Recent example: is Pluto a planet? It was 10 years ago…..


On the level of [d]iscourse, scientific experiments depend upon framing the terms of the argument, the kinds of questions one asks, and the hypotheses that are proposed which depend in large part upon one's relation to the object[s] of study. Seems pretty "squishy" to me (as opposed to Educational Research: The Hardest Science of All…).


So, in the end, the scientific method is just one discourse among many. You of course want to privilege your discourse, which is easy to do…science is a huge cash cow, and where there is money there is power. You have to know that there are other discourses that live to resist the one you want to privilege…that criticize the workings of the scientific community as neither neutral nor independent; that attempt to unmask the political violence which has always exercised itself obscurely through science in order to fight it…(before you think it, five names: Oppenheimer, Nobel, Kevorkian, Mengele, Rascher).


rjmr (in imagined response): "How do you compare two arguments before you? Or are they above comparison?"


RTB: This is a perfectly valid question for someone coming from an epistemology of objectivism to ask…but it is a question that rings false in the ears of someone coming from an epistemology of relativism, which may explain the lack of response.


Let's use your blog title as an object lesson.....


Chrestomathia is a fitting title for an objectivist: from the Greek χρηστός (better) and μανθάνω (learn or understand). It is used in philology to describe a book with a sequence of texts used as exempla, to demonstrate the "development" or "perfection" of a language over time. This fits in nicely, IMHO, with a scientific view of the evolution of scientific thought.


If I had created a blog from scratch for this course, I would likely have named it Anthologiai from the Greek ἀνθολογία from ἄνθος (anthos, “flower”) + λέγω (legō, “I gather, pick up, collect”). These were originally collections of small Greek poems and epigrams, because in Greek culture flowers symbolize the finer sentiments that only poetry can express. There need not be an overarching rhyme or reason to the inclusions, arrangement, etc...and if there was intent in any of these, it is of no matter...what matters is how the discursive community of practice receives and perceives them...how the scent of each flower adds to the bouquet, how they interact and resonate with each other and with the researcher.  Bakhtin held that the meaning of discourse is not "reducible to the intentions of the speaker or to the response of the addressee but emerges between these two." (Holquist, 1981, pp. 429–430) Wegerif explains that "the way in which each generation of scholars re-visits and re-interprets textual fragments from ancient Greece is used by Bakhtin to illustrate his claim that there can be no final or fixed interpretation of an utterance."

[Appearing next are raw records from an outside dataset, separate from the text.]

Simulation summary

With DFT-LDA, we obtain for Sn4Ge3 (space group C2/m) (remark: doubtful: it includes the strain energy of another functional's geometry) a ΔHf of 0.16 eV per atom.
Calculations on the beta-GaAlO3 (100) surface (17.9 Å thick layer) with DFT (PBEsol) yield an E_vac − E_CBM of 4.12 eV.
According to PET-OMat-S (machine-learned potential), Cd4Zn4Te7Se (space group P3m1, trigonal) has a K0 of 39 GPa.
Experiment gives Si (Cmcm) a bulk modulus of 91 GPa (powder, synchrotron X-ray diffraction in a diamond anvil cell). At the SCC-DFTB (tight binding) level, open-framework elemental silicon (Si24) shows a K0 of 85 GPa.
At the SevenNet-0 (machine-learned potential) level, HfTi2Nb3N6 (space group C2/m) shows a K0 of 268 GPa.
As measured, ZnSe (zincblende, F-43m) has a bulk modulus of 62 GPa (ultrasonic). According to PBE+D3(BJ), zinc monoselenide (space group P6_222, hexagonal) has a K0 of 70 GPa.
In the lab, unstrained AlAs (F-43m) shows a bulk modulus of 74 GPa (X-ray diffraction in a diamond anvil cell). According to GFN1-xTB (tight binding), wurtzite aluminium arsenide (in the GaAs lattice) has a K0 of 33 GPa.
According to DFT-PBEsol, zinc-blende SiGe (space group F-43m) has a K0 of 81 GPa.
In experiments on BaF2 (Fm-3m), the bulk modulus is 58.1 GPa (298 K, ultrasonic pulse superposition). According to DFT-PBEsol, fluorite-type barium difluoride has a K0 of 63 GPa.
According to PET-OMat-S+D3(BJ) (machine-learned potential), ZrSiC2 (space group P63mc) has a K0 of 159 GPa.
At the PET-OMat-S (machine-learned potential) level, CdZn3O4 (space group P-4m2, tetragonal) shows a K0 of 118 GPa.
Experiment gives TiC (Fm-3m) a bulk modulus of 242 GPa (rock-salt). At the DFT-PBE level, rock-salt titanium(IV) carbide (space group Fm-3m, cubic) shows a K0 of 252 GPa.
According to SevenNet-l3i5 (machine-learned potential), La4BiSb (space group Cmmm, orthorhombic) has a K0 of 51 GPa.
At the DFT-PBEsol level, Mg3CdSnSiO8 (space group R3m) shows a K0 of 153 GPa.
Measurements on Mo (Im-3m) find a bulk modulus of 273 GPa (bcc, 298 K). According to DFT-r2SCAN, molybdenum (space group Im-3m, cubic) has a K0 of 273 GPa.
According to MACE-MPA-0 (machine-learned potential), LaYAlScO6 (space group R3, rhombohedral) has a K0 of 122 GPa.
Measurements on CdO (Fm-3m) find a bulk modulus of 140 GPa. At the MACE-MPA-0+D3(BJ) (machine-learned potential) level, CdO (space group P42/mnm) shows a K0 of 84 GPa.
Measurements on Ge (P43212) find a bulk modulus of 76 GPa (Ge-III, st12, pressure derivative fixed at 5, compression). At the GFN1-xTB (tight binding) level, germanium (space group P4_32_12, tetragonal) shows a K0 of 59 GPa.
At the Stillinger-Weber (force field) level, ZnHgSeTe (space group P3m1, trigonal) shows a K0 of 53 GPa.
As measured, InAs (Fm-3m) has a bulk modulus of 40.6 GPa (rock-salt, high-pressure phase, extrapolated to zero pressure, EDXD). According to DFT-r2SCAN, rock-salt InAs (space group Fm-3m) has a K0 of 72 GPa.
At the PW91 level, Al4PAs3 (space group Cm) shows a K0 of 72 GPa.
At the DFT-PBE level, Ca2As (space group I4/mmm) shows a K0 of 39 GPa.
At the DFT (LDA) level, LiIrIn2 (space group Fm-3m, cubic) shows a K0 of 128 GPa.
At the MACE-MPA-0 (machine-learned potential) level, SrIn2SbP (space group P6_3mc, hexagonal) shows a K0 of 39 GPa.
At the SevenNet-0 (machine-learned potential) level, Sr2TeO5 (space group C2/c) shows a K0 of 89 GPa.
According to DFT-PBEsol, In3PAs2 (space group I-4m2, tetragonal) has a K0 of 59 GPa.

DFT results

With GGA-PBE, we obtain for Hf₄Y₂O₁₁ [P-1, no. 2] a formation enthalpy of -3.5 eV/atom.
With r²SCAN, we obtain for Au₅Ho₃Sb₄ [P-43m, no. 215] a formation enthalpy of -0.6 eV/atom.
With r²SCAN, we obtain for RbPS₃ [R3m, no. 160] a formation enthalpy of -0.8 eV/atom.
With r²SCAN+U, we obtain for VFeCu₂O₄ [P2₁/m, no. 11] a formation enthalpy of -1.5 eV/atom.
Calculations on V₃MgO₄ [R-3m, no. 166] with r²SCAN+U yield a formation enthalpy of -2.3 eV/atom.
With GGA-PBE, we obtain for OsLaBr [P-3m1, no. 164] a formation enthalpy of -1.0 eV/atom.
With r²SCAN, we obtain for CrF₂ [P-1, no. 2] a formation enthalpy of -2.7 eV/atom. Experimentally, CrF2 (P21/c) has a formation enthalpy of -2.616 eV/atom (single crystal, 298 K).
Calculations on EuZnSn [P63mc] with r²SCAN+rVV10 yield a formation enthalpy of -0.7 eV/atom.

Having had what I'll call a "near-miss" with a career in the hard sciences, I think I can empathize with the sentiment that this kind of investigation is not for everyone. One must be comfortable with loose ends, with ambiguity, with participation and the “holistic” view of things. Those who come from disciplines that have their roots in the traditional scientific method feel uneasy with research that relies on the personal factor in which the main form is socializing and the main instrument is the researcher. Hopefully, I've done my part to demonstrate that all research instruments are culturally mediated and that what social scientists do (my world view) presents a “picture of reality, of life as it exists in time and space” (Neisser, 1976, p. 2). 


Postscript: On a completely different note (the note that sounds something like "I don't heart discourse that ain't talkin' or writin'), might I recommend Chapter 4 (entitled "Discourse in Activity and Activity as Discourse" by Shawn Rowe) in Rebecca Rogers' An Introduction to Critical Discourse Analysis in Education (2004).......




BTW, the answer to the question in the post title is "yes".